As part of its mission to "increase public awareness and appreciation of the diverse cultural heritage of the Americas", the Americas Society curates a small gallery space on Park Avenue. The Society energetically follows the state of contemporary art in Latin America and brings influential emerging artists, and the issues they are confronting, to New York. The Society's efforts extend well beyond the gallery, with lectures, concerts, and classes that delve into Latin American and Caribbean culture. But the gallery remains the easiest introduction to the goals of the Society and serves as the thematic anchor driving other Society events. If what you see in an exhibit interests you, the Society will have several ways to continue the discussion. If not, wait for the next one.
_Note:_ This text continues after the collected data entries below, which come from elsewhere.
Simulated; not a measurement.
{"formula": "Sr2AcPaP4", "space_group": "P2/m", "property": "relaxed structure and formation energy", "method": {"name": "r²SCAN+rVV10", "program": "dft", "known_error": "On compounds of Pa to Cm in our tests, with or without rVV10, it missed over 50 measured formation enthalpies by 0.07 to 0.08 eV per atom and 147 volumes by 2.2% on average."}, "notes": ["A learned potential took the relaxation's first steps, and DFT finished it. No distortion of lower symmetry was looked for, except any that an order of spins or orbitals brings, so the crystal may be unstable against one.", "The values with spin–orbit coupling rest on a further run, with no atom moved. All the others leave it out. With Pa to Cm we haven't tested the coupling's effect on the formation energy against measurement, and it can differ much between functionals and between programs.", "The hull is built from a list of measured and predicted phases of these elements, in the same method. Most of those were relaxed by a learned potential and then loosely by DFT, which in a few left the potential's cell as it was.", "In our tests the cohesive energies of Th to Cm missed by up to 1 eV per atom.", "A label such as Sr1 counts that element's sites, in the structure's order.", "Our list of phases has no other structure of this formula, so none was compared.", "Few compounds of Pa have been made, so a missing competing phase is likelier than usual.", "Actinium and protactinium have no stable isotopes, so this crystal is radioactive."], "caution": "Some of these results are doubtful; see the notes after them.", "structure": {"cell": {"a": 7.412, "b": 4.285, "c": 7.444, "beta": 109.36}, "sites": [["Sr", "1a", 0, 0, 0], ["Sr", "1f", 0, 0.5, 0.5], ["Ac", "1e", 0.5, 0.5, 0], ["Pa", "1g", 0.5, 0, 0.5], ["P", "2m", 0.2728, 0, 0.7289], ["P", "2n", 0.2805, 0.5, 0.2811]], "relaxed_in": "r²SCAN+rVV10", "before_relaxation": {"source": "a calculated one from the Alexandria database", "space_group": "P2/m", "cell": {"a": 7.432, "b": 4.297, "c": 7.46, "beta": 109.41}, "sites": [["Sr", "1a", 0, 0, 0], ["Sr", "1f", 0, 0.5, 0.5], ["Ac", "1e", 0.5, 0.5, 0], ["Pa", "1g", 0.5, 0, 0.5], ["P", "2m", 0.2742, 0, 0.7288], ["P", "2n", 0.2825, 0.5, 0.2823]]}}, "values": {"formation_energy_eV_per_atom": -1.478, "energy_above_hull_meV_per_atom": 42, "cohesive_energy_eV_per_atom": 5.07, "band_gap_eV": 0.53, "gap_is_direct": false, "least_direct_gap_eV": 0.69, "density_g_per_cm3": 5.64, "volume_Å3_per_atom": 27.88, "magnetic_order": "none", "formation_energy_with_spin_orbit_eV_per_atom": -1.487, "band_gap_with_spin_orbit_eV": 0.5, "least_direct_gap_with_spin_orbit_eV": 0.61, "dimensions_of_bonding": 3, "is_polar": false, "nearest_neighbours_Å": {"Pa–P": 2.76, "Ac–P": 3.04, "Sr–P": 3.04}, "neighbours": {"Sr1": "6 P (4 at 3.23 and 2 at 3.30 Å) [SrP₆ octahedron, angles 83 to 97°]", "Sr2": "6 P (2 at 3.04 and 4 at 3.05 Å) [SrP₆ octahedron, angles 82 to 98°]", "Ac": "6 P (4 at 3.04 and 2 at 3.05 Å) [AcP₆ octahedron, angles 81 to 99°]", "Pa": "6 P (2 at 2.76 and 4 at 2.85 Å) [PaP₆ octahedron, angles 83 to 97°]", "P1": "1 Pa at 2.76 Å, 2 Ac at 3.04 Å and 3 Sr (2 at 3.05 and 1 at 3.30 Å)", "P2": "2 Pa at 2.85 Å, 3 Sr (1 at 3.04 and 2 at 3.23 Å) and 1 Ac at 3.05 Å"}, "lowest_mixture_of_other_formulas": [{"formula": "Sr2PaP3", "space_group": "C2/m", "share_of_atoms": 0.75, "formation_energy_eV_per_atom": -1.445, "structure_is_from": "Alexandria"}, {"formula": "AcP", "space_group": "Fm-3m", "share_of_atoms": 0.25, "formation_energy_eV_per_atom": -1.746, "structure_is_by_analogy": true}], "energy_above_that_mixture_meV_per_atom": 42}, "notes_on_the_results": {"notes": ["With a gap as narrow as this crystal's, r²SCAN+rVV10 can put the wrong valley lowest, as it does in Ge.", "Through its 6 P, Sr1 shares edges with 6 Sr, 4 Ac and 2 Pa, and corners with 6 Pa. Through its 6 P, Sr2 shares edges with 6 Sr, 2 Ac and 4 Pa, and corners with 6 Ac. Through its 6 P, Ac shares edges with 6 Sr, 2 Ac and 4 Pa, and corners with 6 Sr. Through its 6 P, Pa shares edges with 6 Sr, 4 Ac and 2 Pa, and corners with 6 Sr.", "The formation energy is relative to fcc Sr (ferromagnetic in r²SCAN+rVV10, unlike the real metal; the moments lower that metal by about 8 meV per Sr atom), fcc Ac, tetragonal Pa and black P (measured enthalpies usually start from red P or else from white P, which lies higher).", "No moments survive from a start with parallel spins.", "The band gap is indirect, from the zone-boundary point k = (0.5, 0, −0.5) to Γ. The least direct gap lies at Γ. Here k is in the reciprocal axes of the conventional cell.", "Spin–orbit coupling changes the gap by at most a third, and on average narrows the direct gaps by under a third of the least one, so the bands are taken not to be inverted by it.", "At its size, the gap in r²SCAN+rVV10 is typically 20 to 40% too narrow, by our tests, and can be under half the real one."]}, "run_times": {"relaxation_and_ground_state": ["The learned potential PET-MAD, first guess at the structure, which DFT may not use (8 atoms): 15 s on 4 vCPUs (AMD EPYC).", "r²SCAN+rVV10 single point, 3 runs (8 atoms): from 58 s (54 k-points) to 1.7 min (168 k-points) on 4 vCPUs (Intel Xeon), summing to 3.9 min.", "r²SCAN+rVV10 single point (8 atoms, 256 k-points): 41 s on 16 vCPUs (Intel Xeon).", "r²SCAN+rVV10 relaxation (8 atoms, 80 k-points, 5 steps): 19 s on 16 vCPUs (AMD EPYC).", "r²SCAN+rVV10 single point with band energies (8 atoms, 120 k-points, bands at 180 k-points): 11 s on 16 vCPUs (AMD EPYC).", "r²SCAN+rVV10 single point with band energies (8 atoms, 120 k-points, bands at 21 k-points): 82 s on 4 vCPUs (Intel Xeon).", "r²SCAN+rVV10+SOC single point with band energies, 2 runs (8 atoms, 54 k-points): 23 s (bands at 11 k-points) and 2.8 min (with a search for the band edges over many further k-points) on 16 vCPUs.", "Together these used 92 vCPU-minutes."]}}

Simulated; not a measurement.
{"formula": "CsCeAuS3", "space_group": "P2_1/m", "property": "electric field gradients and quadrupole couplings", "method": {"name": "r²SCAN+rVV10", "program": "dft", "known_error": "In our tests on 74 crystals, 83 quadrupole couplings of various elements lay typically 10% from the measured ones, and within 25% four times in five, though small ones can be far off."}, "notes": ["The gradients are for atoms at rest. Vzz is the tensor's principal value of largest size. A coupling is the size of eQVzz/h, for the isotope's tabulated quadrupole moment Q (Stone, IAEA, INDC(NDS)-0833, 2021). A site's number counts its element's sites in the structure's order. The gradients are calculated with harder PAW data than usual, which can change the gradients at elements other than Au by about a tenth.", "Spin–orbit coupling is left out, which can move the gradients at and beside Au and Ce. In our tests it moved some heavy elements' by next to nothing, and Bi's in Bi₂Se₃ by over half.", "The remaining notes are on the crystal's structure and ground state.", "r²SCAN leaves the 4f electron of trivalent Ce at the Fermi level, which can make an insulator a metal. A partly filled 4f shell has several states in r²SCAN, and a calculation can end in one that is up to 0.1 eV per atom above the lowest.", "With spin–orbit coupling a gap in r²SCAN+rVV10 is usually too narrow, so it needn't be nearer the real one than the gap without."], "caution": "Some of these results are doubtful; see the notes after them.", "values": {"sites": {"Cs": {"Vzz_1e21_V_per_m2": -7.41, "asymmetry": 0.52, "isotope": "133Cs", "quadrupole_coupling_size_MHz": 0.615, "highest_NQR_line_MHz": 0.128}, "Ce": {"Vzz_1e21_V_per_m2": null}, "S1": {"Vzz_1e21_V_per_m2": 9.71, "asymmetry": 0.01, "isotope": "33S", "quadrupole_coupling_size_MHz": 16.3, "highest_NQR_line_MHz": 8.15}, "S2": {"Vzz_1e21_V_per_m2": -0.4, "asymmetry": 0.87, "isotope": "33S", "quadrupole_coupling_size_MHz": 0.663, "highest_NQR_line_MHz": 0.371}, "S3": {"Vzz_1e21_V_per_m2": 9.66, "asymmetry": 0.45, "isotope": "33S", "quadrupole_coupling_size_MHz": 16.2, "highest_NQR_line_MHz": 8.37}}}, "structure": {"cell": {"a": 9.052, "b": 4.139, "c": 9.901, "beta": 111.98}, "sites": [["Cs", "2e", 0.2372, 0.25, 0.264], ["Au", "2e", 0.0316, 0.25, 0.6074], ["Ce", "2e", 0.6855, 0.25, 0.161], ["S", "2e", 0.1264, 0.25, 0.8672], ["S", "2e", 0.5272, 0.25, 0.8617], ["S", "2e", 0.7577, 0.25, 0.4431]], "relaxed_in": "r²SCAN+rVV10", "starting_structure": "a guess, made by putting other elements into a known structure and scaling its cell"}, "ground_state": {"method": "r²SCAN+rVV10", "program": "dft", "energy_above_hull_meV_per_atom": 71, "magnetic_order": "none"}, "notes_on_the_results": {"notes": ["In 10²¹ V/m², Vzz comes out as +10.1 (asymmetry 0.41) at Ce. That isn't given as a value, since the f shell may be partly filled, and this calculation can't be relied on for which of its orbitals are filled.", "By Löwdin's projections, Au's d orbitals hold 9.66 electrons, and dxy + dx²−y² − (dxz + dyz)/2 − dz² is +0.12, with z along the axis of Vzz. These counts move charge from anions to cations, so they compare only between sites with like neighbours, and to about 0.03 electron. A positive imbalance makes Vzz more positive, but uneven p orbitals, which aren't counted, often outweigh it.", "Where the asymmetry is near 1, Vzz's sign and axis say little.", "The remaining notes are on the crystal's structure and ground state.", "The crystal's relaxation moved far from the starting structure.", "The crystal lies 71 meV per atom above another structure of this formula, one from Alexandria in space group Cmcm.", "At its size, the gap in r²SCAN+rVV10 is typically 20 to 40% too narrow, by our tests, and can be under half the real one.", "Its Ce comes out tetravalent, with no moment, which is doubtful in a compound without N, O, F or Cl: in our tests Ce was trivalent in all 30 such compounds that had a gap and a measured structure, though most of their formulas ask for that. So the real crystal, if it exists, may have moments on Ce, and then a narrower gap or none, whatever the method's usual error."]}, "run_times": {"this_property": ["r²SCAN+rVV10 single point with electric field gradients (12 atoms, 120 k-points, 800 eV cutoff): 3.9 min on 16 vCPUs (Intel Xeon).", "r²SCAN+rVV10 single point (12 atoms, 120 k-points): 57 s on 16 vCPUs (Intel Xeon).", "Together these used 77 vCPU-minutes."]}}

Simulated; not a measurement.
{"formula": "CeCu2Ge2", "space_group": "I4/mmm", "property": "magnetic ground state among collinear orders", "method": {"name": "r²SCAN", "program": "dft", "known_error": "On compounds of Ce, Yb and the actinides in our tests, it told rightly whether a magnet has a net moment or is an antiferromagnet in 29 of 41, and gave moments to 30 of 43 that have no magnetic order."}, "notes": ["The moments are spins alone, and a site's is that within a sphere whose radius is about 0.4 of its atom's shortest bond.", "r²SCAN leaves the 4f electron of trivalent Ce at the Fermi level, which can make an insulator a metal. A partly filled 4f shell has several states in r²SCAN, and a calculation can end in one that is up to 0.1 eV per atom above the lowest.", "r²SCAN can give a metal moments that are too large, or that the real one lacks, and can choose the wrong order.", "The moment on Ce is the spin alone, without the orbital moment, which opposes the spin and is usually larger."], "caution": "Some of these results are doubtful; see the notes after them.", "values": {"magnetic_order": "antiferromagnetic", "kind_of_order_is_decided_in_this_method": true, "net_moment_μB_per_formula_unit": 0.0, "site_moments_μB": {"Ce": [0.89, -0.89]}, "list_of_orders_from_another_structure_or_filling": [{"order": "the ground state's order (spins opposed in half of the Ce–Ce pairs at 4.15 Å and 2/3 at 5.87 Å)", "energy_meV_per_magnetic_atom": -82}, {"order": "spins opposed in all of the Ce–Ce pairs at 4.15 Å and 1/3 at 5.87 Å", "energy_meV_per_magnetic_atom": -10.2}, {"order": "spins opposed in none of the Ce–Ce pairs at 4.15 Å and 2/3 at 5.87 Å", "energy_meV_per_magnetic_atom": -7.2}, {"order": "parallel spins", "energy_meV_per_magnetic_atom": 0}]}, "structure": {"cell": {"a": 4.145, "c": 10.219}, "sites": [["Ce", "2a", 0, 0, 0], ["Cu", "4d", 0, 0.5, 0.25], ["Ge", "4e", 0, 0, 0.3769]], "relaxed_in": "r²SCAN", "starting_structure": "a calculated one from the Materials Project"}, "measured": ["The measured magnetic order of its Ce atoms is antiferromagnetic, in a spiral with k = (0.285, 0.285, 0.54), at 1.5 K, by neutron scattering, on a single crystal (Singh et al., arXiv:1204.4375, 2012).", "The measured ordered moment of its Ce atoms is 1.05 μB, in an incommensurate, amplitude-modulated structure, at 1.6 K, by neutron diffraction (quoted by Krimmel and Loidl, Physica B, 1997). In Ce the orbital moment opposes the spin and is often the larger, so the measured moment can't be compared with a calculated spin, and any nearness of the two is chance.", "A real order can be non-collinear, or repeat over a longer distance than any of the few arrangements that are calculated.", "An ordered moment that is measured by neutrons includes the orbital part, and in an antiferromagnet is lowered by zero-point fluctuations of the spins, while a calculated one is the spin within a sphere."], "ground_state": {"method": "r²SCAN", "program": "dft", "energy_above_hull_meV_per_atom": 0}, "notes_on_the_results": {"notes": ["By their coarse meshes of k-points, the list's energies can be several meV off.", "Learned potentials relaxed some other structures of this formula and put them higher, and DFT didn't calculate them, so one may still be lower.", "Spins are opposed in half of the Ce–Ce pairs at 4.15 Å and in all at 5.86 Å. The spins form alternating (101) layers, 3.8 Å apart.", "This is the lowest state found from five collinear starts. The list's distances and energies, per Ce, are from rougher runs with fewer k-points, on the structure to which parallel spins first relaxed. With the two compared states relaxed and with the full k-points, this state lies 30 meV per Ce below parallel spins. The list leaves out the state without moments, which lies at +114.", "Parallel spins gain 83 meV per Ce by a distortion that changes the crystal's symmetry, to which an opposed order led, and the comparison allows for that. Much of that gain may come from another filling of the f orbitals, and not from the atoms' moves.", "The list is from before parallel spins gained 83 meV per Ce, so its differences hold much of that gain, and aren't couplings of the spins."]}}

...to increase public awareness and appreciation of the diverse cultural herigate of the Americas and the importance of the inter-American relationship
What You Will See
With its focus on contemporary issues, the society does not maintain a permanent collection of historic artwork. Rather, the gallery curates a series of art exhibitions, usually showcasing contemporary Latin American artists. Artists selected for exhibition are socially conscious and their work is often a controversial commentary on the political and economic challenges confronted by Latin Americans. The Society seeks to educate, so each exhibition is accompanied by a full calendar of lectures, tours, concerts, and films, expanding on the themes introduced in the small gallery. The gallery, located on the ground floor of the Park Avenue mansion that houses the rest of the Americas Society, is free, though the many associated events often request admission from non-society members.
Why You Should Go
As home to the United Nations as well as large immigrant communities, New York City is uniquely endowed with dozens of Societies, Houses and Committees focused on promoting cultural and political awareness of a particular country or region. As the countries of Latin America increasingly influence the global conversation, the art and culture produced in Brazil, Mexico, Cuba, Chile and others become relevant on an international stage. Artists from these areas are no longer regional curiosities, but active participants in the global artistic conversations. The Americas Society brings evidence of this ongoing evolution to your doorstep. You may find your new favorite artist is a Caraqueno photographer or a Porteno experimental filmmaker.
Feliciano Centurion receives his first solo exhibition in the United States almost 25 years after his death. The Paraguayan artist reached his peak in the 90s combining traditional folk art with modern social activism. The majority of the works on display are delightful and colorful textiles featuring animated crabs, shrimp, and octopus. Also on view are sketches from the artist and personal philosophies embroidered onto pillows. It is a charming exhibition and brings long-overdue credit to an amazing artist.